**Instructions for the task:** Find the line containing "tetragonal sodium bismuth" in the records below. Copy exactly that line and each one after it, ending at the line containing "orthorhombic ZrTiNiSi3 (space", and nothing more.

**Listed records:**
....................

formula; symmetry; system; theory; remark; E_vac − E_CBM [eV]
CdSnS2(11-20); No. 186; thickness t = 6.0 Å; HISS; -; 3.0
In4PSb3(11-20); No. 160; thickness t = 6.7 Å; HSE06; -; 4.3
FeSO4 (ferrous sulfate); No. 31; (100) slab, thickness t = 8.9 Å; HSE06; not the ground state; 3.1
Al2AsSb(010); No. 26; thickness t = 21.7 Å; r2SCAN; -; 4.0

{"formula": "Rb2ReBr5F", "sg": "I4mm", "xc": "r2SCAN+rVV10", "distance to the next valence band of its spin [eV]": 0.12}
{"formula": "AcRhF7", "sg": "P2_1", "xc": "r²SCAN", "distance to the next valence band of its spin [eV]": 0.00}
{"formula": "LiYUSe4", "sg": "Imma", "xc": "r2SCAN+rVV10", "distance to the next valence band of its spin [eV]": 0.07}
{"formula": "PbCoOsO6", "sg": "P312", "xc": "r2SCAN+U", "distance to the next valence band of its spin [eV]": 0.04}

Calculated properties

| compound | space group | case | functional | remark | result |
|---|---|---|---|---|---|
| NiH | - | (001) film, about 9 Å thick | DFT-PBE | doubtful | DOS within ~0.2 eV of E$_F$ 0.540 states/eV per atom |
| Ag$_3$Au | C2/m, #12 | (001) slab, 4.9 Å film | DFT-PBE | - | DOS within ~0.2 eV of E$_F$ 0.315 states/eV per atom |
| tin antimonide | I$\bar{4}$m2, #119 | (100) slab, 14.9 Å film | AM05 | - | DOS within ~0.2 eV of E$_F$ 0.498 states/eV per atom |
| ordered TiGe$_{0.5}$Si$_{1.5}$ | C2, #5 | (100) slab, 8.4 Å film | DFT-PBEsol | - | DOS within ~0.2 eV of E$_F$ 0.505 states/eV per atom |
| MnFe2Co | P4mm | (110) surface, 7.9 Å film | DFT-PBEsol | - | DOS within ~0.2 eV of E$_F$ 1.204 states/eV per atom; spin polarisation near the Fermi level 12.31 %; highest spin moment of any atom 2.818 μ_B |
| arsenic | Cmce, #64 | atomically thin sheet, 5 layers | PBE+D3(BJ) | - | DOS within ~0.2 eV of E$_F$ 0.075 states/eV per atom |
| MoNW | I$\bar{4}$m2, #119 | (100) slab, 8.5 Å film | rSCAN | - | DOS within ~0.2 eV of E$_F$ 0.496 states/eV per atom |
| molybdenum digermanide | Pnma, #62 | (001) slab, 17.1 Å film | DFT-PBEsol | - | DOS within ~0.2 eV of E$_F$ 0.308 states/eV per atom |
| cobalt monoaluminide | R$\bar{3}$m, #166 | (10$\bar{1}$0) slab, 4.7 Å film | DFT-PBE | - | DOS within ~0.2 eV of E$_F$ 0.712 states/eV per atom; spin polarisation near the Fermi level -30.57 %; highest spin moment of any atom 1.495 μ_B |
| tetragonal Nb3MoCN2 | I4mm, No. 107 | (100) face, 6.5 Å film | DFT-r2SCAN | doubtful | DOS within ~0.2 eV of E$_F$ 0.542 states/eV per atom |
| CoTi | Pm$\bar{3}$m, #221 | (110) slab, 12.5 Å film | DFT-PBEsol | doubtful | DOS within ~0.2 eV of E$_F$ 0.969 states/eV per atom |
| ordered Zr$_{0.5}$Ti$_{0.5}$Si | P2$_1$/m, #11 | (010) slab, 3.7 Å film | DFT-r2SCAN | - | DOS within ~0.2 eV of E$_F$ 0.590 states/eV per atom |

DFT results

rutile VO2 (space group P42/mnm), +2% uniaxial strain along [001], other dimensions held; r2SCAN+rVV10; theoretical band gap 0.0 eV [lab value: unstrained VO2 (monoclinic M): band gap 0.7 eV (approximate, insulating low-temperature phase)]
wurtzite cadmium monosulfide (space group P63mc, hexagonal); r²SCAN; theoretical band gap 1.4 eV [lab value: band gap 2.5 eV (wurtzite)]
W2MoTe6, isolated sheet; SCAN; theoretical band gap 1.3 eV
tetragonal sodium bismuth disulfide (NaBiS2) (space group I41/amd, tetragonal), biaxially strained by +1% in the (001) plane; HSE06@PBE; theoretical band gap 1.2 eV [lab value: NaBiS2 (alloy, Fm-3m): band gap 1.4 eV (nanostructure, optical absorption)]
tetragonal BaSrZr2O6 (space group P4/mmm, tetragonal); HSE03; theoretical band gap 4.5 eV
orthorhombic ZrTiNiSi3 (space group Amm2, orthorhombic); r²SCAN; theoretical band gap 0.0 eV
SnSi3 (space group Pmma), +1.5% uniaxial strain along [010]; WC; theoretical band gap 0.0 eV
tetragonal TaNbO5 (space group I4mm, tetragonal); PBEsol; theoretical band gap 1.3 eV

Calculations on Zn at the Au position (Zn$_\text{Au}$) (next to 4 Au, 4 Mo and 4 Pt) in Mo$_{2}$Pt$_{3}$Au$_{3}$ (P4mm) (16.7% Zn-doped) with DFT (PBE) yield a cell length a of 3.963 Å, a c-axis lattice parameter of 8.304 Å, an average of the 12 shortest interatomic distances from the doping site of 2.852 Å and a volume change per atom of -1.029 %.
With r2SCAN+D3(BJ), we obtain for Sn2SSe2Te (Pm) a volume per atom of 27.3 Å³/atom.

....................

**Solution to this exercise:**
tetragonal sodium bismuth disulfide (NaBiS2) (space group I41/amd, tetragonal), biaxially strained by +1% in the (001) plane; HSE06@PBE; theoretical band gap 1.2 eV [lab value: NaBiS2 (alloy, Fm-3m): band gap 1.4 eV (nanostructure, optical absorption)]
tetragonal BaSrZr2O6 (space group P4/mmm, tetragonal); HSE03; theoretical band gap 4.5 eV
orthorhombic ZrTiNiSi3 (space group Amm2, orthorhombic); r²SCAN; theoretical band gap 0.0 eV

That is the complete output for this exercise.